Any enterprise, even a self-employed business like yours, can scale its operations. A business properly scaled to its existing market can maintain its growth–its processes and services are poised to handle increasing demands both from customers and its own team members.

Whether you’re a freelancer, an independent contractor, or the owner of a small business, here are a few tips for identifying how to scale your self-employed business and when to do so.

Understanding “Scaling” Your Self-Employed Business

As a self-employed business owner, you will determine the direction of your business. You might hear colleagues, other entrepreneurs, and experts use the words “scaling” and “growing” almost interchangeably. However, understanding the difference between the two could help you better guide your business and your team toward realizing your vision.

Basically, growing a business refers to the general growth conditions of an enterprise: more products sold and more customers served. It includes opening up a new branch or hiring more team members. As your business becomes more popular, it inevitably attracts more customers. In response, you probably hire new help to keep things afloat as things get busier.

However, there are a lot of other factors at play as you grow. You’re probably seeing more people line up for your business, or you’ve hired new employees without proper onboarding procedures.

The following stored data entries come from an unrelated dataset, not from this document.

According to LAK on r²SCAN geometries, a Zn atom (bonded to 4 O; 3.64 Å from the defect) at an O vacancy (charge +2; the missing O was bonded to 1 In, 1 Ga and 2 Zn; nearest metals Zn at 2.0 Å, Zn at 2.3 Å, In at 2.6 Å, Ga at 2.6 Å and In at 3.3 Å) in amorphous InGaZnO_x (In/Ga/Zn molar ratio 3/1/2) (remark: such values missed their lab check; a learned potential made the glass) has a C_Q (e²qQ/h) of ⁶⁷Zn of -6.1 MHz.
According to r²SCAN+rVV10, cation-codoped polar orthorhombic ZrO2 containing Sc (3.12% of cation sites) and Nb (3.12% of cation sites) (stress-free, one quasi-random Zr30ScNbO64 cell) has a unit-cell volume per cation site of 33.77 Å^3 and an average polar anion displacement relative to the fluorite structure of 0.287 Å.
According to r²SCAN ΔSCF on r²SCAN+rVV10 geometries, a Cl atom (bonded to 3 Ir of the surface) of reacted InCl3 (split into Cl2In (on Ir) and Cl (on Ir)) on clean Ir(111) (coverage 0.98 per nm²) (remark: its lab check passed, but had no case like this; other products may be lower) has an EB(Cl 2p3/2) (EF = 0, calibrated to one experimental line) of 198.73 eV.
According to HSE06, diffusion of interstitial Ag in monoclinic zirconium dioxide in P21/c, #14 (path: the lowest for long-range travel, charge +1) (remark: a rival form or path lies close; not checked against measurements) has a ΔP_min, lowest principal value of the transition-state elastic dipole tensor less the orientational average of the ground-state one (P > 0 for expansion) of 1.0 eV, an intermediate principal component of the activation elastic dipole, saddle point minus orientation-averaged ground state (positive if it expands the crystal) of 9.9 eV and a largest eigenvalue of ΔPij = Pij(saddle) − ⟨Pij(ground state)⟩ averaged over orientations (positive for lattice expansion) of 15.8 eV.
According to r²SCAN on r²SCAN+rVV10 geometries, a surface O atom (bonded to H and 2 Al, and to Zr of the adsorbate; level with the adsorbate-free surface's top heavy atom) beside the adsorbed product of the step O-H* + O-Zr(NMe2)3* → (O)2Zr(NMe2)2* + HNMe2 (earlier: Zr(NMe2)4 binds at O-H and loses NMe2 as HNMe2) on hydroxyl-covered (0001) face of alpha-Al2O3 bearing 15.3 bridged OH groups per square nanometre (coverage 0.73 per nm²) (remark: the product may have lower forms) has a net Bader charge of the oxygen atom in the ground state of -1.49 e and a QTAIM charge of O in the presence of the core hole, including the hole's charge of -0.93 e.
According to LAK on r²SCAN geometries, an In atom (bonded to 5 O at 2.04 to 2.21 Å) in low-density non-crystalline InGaZnO4 (mass density 5.53 g/cm³) (defect-free, quenched sample 7) (remark: such values missed their lab check, which had only other elements; a learned potential made the glass) has a ¹¹⁵In quadrupole coupling C_Q (eQV_zz/h) of 257 MHz.
At the PBEsol level, silicon atoms randomly occupying tantalum lattice sites in TaN (tantalum nitride) in P-6m2, #187 (11.8 per 100 lattice sites, or 24% of the Ta sites) (remark: many defects may have changed form on relaxing) shows a typical nearest-neighbor distance d(Si–Si) of 2.75 Å, a typical nearest-neighbor distance from Si to Ta of 2.62 Å, a typical nearest-neighbor distance from Si to N of 1.84 Å, a typical nearest-neighbor distance d(Ta–Ta) of 2.86 Å, a typical nearest-neighbor distance from Ta to N of 2.13 Å and a typical nearest-neighbor distance d(N–N) of 2.76 Å.
According to r2SCAN, a defect pair of a Mg-for-Hf substitution and a C-for-O substitution (Mg_{Hf}–C_{O}) in baddeleyite-type hafnia (charge 0, at a 3-fold site of O, C1 symmetry, atom: the defect's C, with 1 O, 3 Hf and 1 Mg as neighbours) has an on-site force constant along the stiffest axis (all other atoms fixed) of 41.9 eV/Å², a middle eigenvalue of the on-site force-constant matrix with all other atoms held fixed of 8.92 eV/Å² and a self-force constant along the softest principal axis with the rest of the lattice frozen of 5.24 eV/Å².
According to r²SCAN+rVV10, Ru(EtCp)2 adsorbed on Mo(110), with half a layer of O in threefold hollows (2×1) (coverage 0.89 per nm², intact) (remark: not checked against measurements) has a binding energy to the surface (negative if bound) of -1.11 eV.
At the HSE06 on r²SCAN geometries level, an O atom (bonded to 3 In and 1 Zn; 2.77 Å from the defect) at interstitial H (charge +1; as a hydroxyl; nearest metals Zn at 2.4 Å, Zn at 2.5 Å, Zn at 2.5 Å, Zn at 2.5 Å and In at 2.6 Å) in amorphous indium zinc oxide with an atomic In:Zn ratio of 1:3 (remark: such values missed their lab check; a learned potential made the glass) shows a ¹⁷O quadrupolar coupling constant C_Q of -2.35 MHz.
According to PBE0-D3(BJ)//ωB97X-D3(BJ), the dissociative (e,2e) ionization of gas-phase AlO(OH) to OH⁺ and neutral AlO (remark: not checked against measurements) has a thermochemical reaction threshold ΔE(0 K) of 17.53 eV.
At the r2SCAN level, the antipolar Pbca phase of Hf0.5Zr0.5O2 with Ca substituted on 3.12% of the cation sites and 1.56% of the O sites vacant for charge compensation (clamped to the polar phase's (111) plane at 0% biaxial strain, in its own lowest orientation, one quasi-random Zr16Hf15CaO63 cell) (remark: not checked against measurements) shows a ΔE vs. polar Pca21 film of -10.6 meV per formula unit.
At the HSE06 ΔSCF on r²SCAN+rVV10 geometries level, an N atom (in C6H23HfN6Ti; bonded to 2 C and Ti; one of 3 alike) of the adsorbed product of the step Hf-N-H* + Ti(NMe2)4 → Hf-N-Ti(NMe2)3* + HNMe2 (earlier: HfCl4 binds at N-H and loses Cl as HCl, then NH3 replaces the grafted group's Cl with NH2, releasing HCl (three times)) on NH2/NH-terminated β-Si3N4(0001) with 6.0 NH2 nm⁻² and 6.0 NH nm⁻² (coverage 0.67 per nm²) (remark: its lab check passed, but had no case like this; the product may have lower forms) shows a N 1s core-level binding energy (CLBE, from the surface's pre-adsorption vacuum level, aligned to one measured peak) of 401.00 eV and a ΔBE(N 1s) vs. the substrate peak of 0.57 eV.
According to ωB97M-V//PBE0-D3(BJ), the gas-phase reaction MoCl3(NH2)2 → MoCl2(NH2)2 + Cl has a BDE at 298 K of 271.1 kJ mol⁻¹, a G(products) − G(reactants) at 298 K and 1 bar of 224 kJ mol⁻¹, a G(products) − G(reactants) at 500 K and 1 bar of 193 kJ mol⁻¹ and a G(products) − G(reactants) at 700 K and 1 bar of 161 kJ mol⁻¹.
At the PBEsol (partly with r²SCAN force constants) + T-matrix and Boltzmann transport level, a Ta-for-C substitution (Ta_{C}) in 3C-silicon carbide in F-43m, #216 (charge +3, Ta relaxed off the site, like an interstitial beside a vacancy, no free-carrier scattering) (remark: the same calculation in r2SCAN missed its lab check on dopants that give free carriers; the defect's scattering is probably a little low; may not be converged in the phonon mesh) shows a lattice heat conductivity for 1 × 10¹⁷ defects per cubic centimetre at room temperature of 475 W m⁻¹ K⁻¹, a κ_lat(300 K) at a defect concentration of 1×10¹⁸ cm⁻³ of 426 W m⁻¹ K⁻¹, a phonon thermal conductivity at room temperature and a defect density of 1 × 10¹⁹ cm⁻³ of 278 W m⁻¹ K⁻¹ and a κph (T = 300 K, N_def = 1 × 10²⁰ cm⁻³) of 104 W m⁻¹ K⁻¹.
At the r²SCAN + defect scattering theory level, a Ni-for-Si substitution (Ni_{Si}) in WSi2 (tungsten disilicide) in I4/mmm, #139 (remark: not checked against measurements; only the initial slope, as a whole at.% may add far less; may not be converged with the cell's size; spin-orbit coupling would change it) shows a Tr(Δρ0)/(3c) (c → 0) of 157 μΩ cm per at.%, an a-axis residual resistivity per atomic percent in the dilute limit of 188 μΩ cm per at.% and a c-axis residual resistivity per atomic percent in the dilute limit of 96.0 μΩ cm per at.%.
At the scalar-relativistic r²SCAN level, a two-atom system of uncharged Y and Pb in free space (lowest electronic state found) shows an energy of the highest occupied orbital at an internuclear distance of 0.8 Å of -3.95 eV, an energy of the highest occupied orbital at an internuclear distance of 0.9 Å of -3.84 eV, an energy of the highest occupied orbital at an internuclear distance of 1 Å of -3.94 eV, an energy of the highest occupied orbital at an internuclear distance of 1.1 Å of -3.99 eV, an energy of the highest occupied orbital at an internuclear distance of 1.2 Å of -3.90 eV and an energy of the highest occupied orbital at an internuclear distance of 1.3 Å of -3.66 eV.
According to PBE0-D3(BJ), gaseous YCl3(C2H4) has a molecular dipole moment of 3.81 D, an E(HOMO) of -8.78 eV, a calculated HOMO/LUMO gap, ΔEH-L of 6.11 eV, a zero-point energy (ZPE) of 146.6 kJ mol⁻¹, a S°(298 K) of 437 J/(mol K) and an ω of the strongest IR band (harmonic) of 371 cm⁻¹.
At the r²SCAN+rVV10 level, the etch step (*O)2Si(OH)2 + H2O(g) + H2O(g) → (*O)Si(OH)3 + *OH + H2O(g) (H2O breaking the Si-O back bond, with a second H2O as the proton's relay; once the site has reacted with 1 H2O) on hydroxylated α-cristobalite SiO2(101) with 4.9 single silanols per nm² (1.63 nm² cell) (remark: this method missed its lab check on barriers; a higher saddle may lie on the way) shows a ΔE‡ relative to the adsorbed state of 1.24 eV, an ETS relative to the separated reactants of -0.20 eV and a reverse barrier from the adsorbed products of 0.69 eV.
According to rev-vdW-DF2, the (111) surface of Rh in Fm-3m (remark: not checked against measurements) has a surface energy of 2.42 J m-2.
According to optB88-vdW//rev-vdW-DF2, cyclo[CH(CH2CH3)CH2CH2CH2CH2]* → cyclo[C(CH2CH3)CH2CH2CH2CH2]* + H* on Ni-terminated δ-Ni2Si(100) (axes b < a < c) (remark: not checked against measurements) has a reaction energy E_rxn, non-interacting separate adsorbates of 0.56 eV.
According to r²SCAN on HSE06 geometries, a Cr-for-Ga substitution (Cr_{Ga}) in GaN (gallium nitride) (charge 0, spin 3/2, about C1 symmetry, nucleus: Ga with 4 N at 1.92 to 1.95 Å, 3.23 Å from the atom with the most spin) has a nuclear quadrupole coupling constant (NQCC) of gallium-69 of 3.15 MHz and an integrated spin magnetization in the atom's Voronoi volume of 0.016 electrons.
According to PBE0-D3(BJ)//ωB97X-D3(BJ), gaseous VBr2 (name: vanadium dibromide) (remark: not checked against measurements) has a vertical ionization potential of 9.14 eV, an adiabatic ionisation energy of 8.84 eV, an electron affinity (vertical) of 1.69 eV, an adiabatic electron affinity of 1.82 eV and a VDE (anion) of 2.04 eV.
At the r²SCAN+rVV10 level, the reaction Si-Si + NH3 → Si-NH2 + H-Si of one molecule with one Si-Si bond in amorphous SiC:H with a hydrogen content of 42 at.% (simulation cell Si40C44H60) (at one 2.47 Å bond picked for a low transition state, with the attacked Si bonded to 3 C and 1 Si, and the leaving Si to 3 C and 1 Si at angles of 101°, 110° and 119° to the bond, in the product) (remark: the glass is a bond-switching model) shows an attacked-Si Bader charge of 2.83 e, a partial charge (Bader) on the leaving Si of 2.70 e, a net Bader charge on the reacting molecule's N of -1.61 e and a transferred-H Bader charge of -0.69 e.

These situations make for unstable conditions in your growing business–one that could ultimately cost you valuable customers and consequently, sales.

To prevent this from happening, you have to scale your business. As the market you serve grows, you adapt and adjust your strategies and processes to meet these new demands. This involves changing your production processes, investing in new equipment, and adjusting your systems in place to accommodate your growing team.

Although understanding what scaling is easy, the real challenge is in understanding when and how to keep your self-employed business scaled to keep the demands met.

When Should You Scale Your Business?

In business, as in most things in life, timing is essential. Expand too early, and you’ll have processes and investments that won’t be supported by your self-employed business profit. Miss the right timing, and you’ll be unable to deliver the needs of your customers and your own team, leading to a loss in profit.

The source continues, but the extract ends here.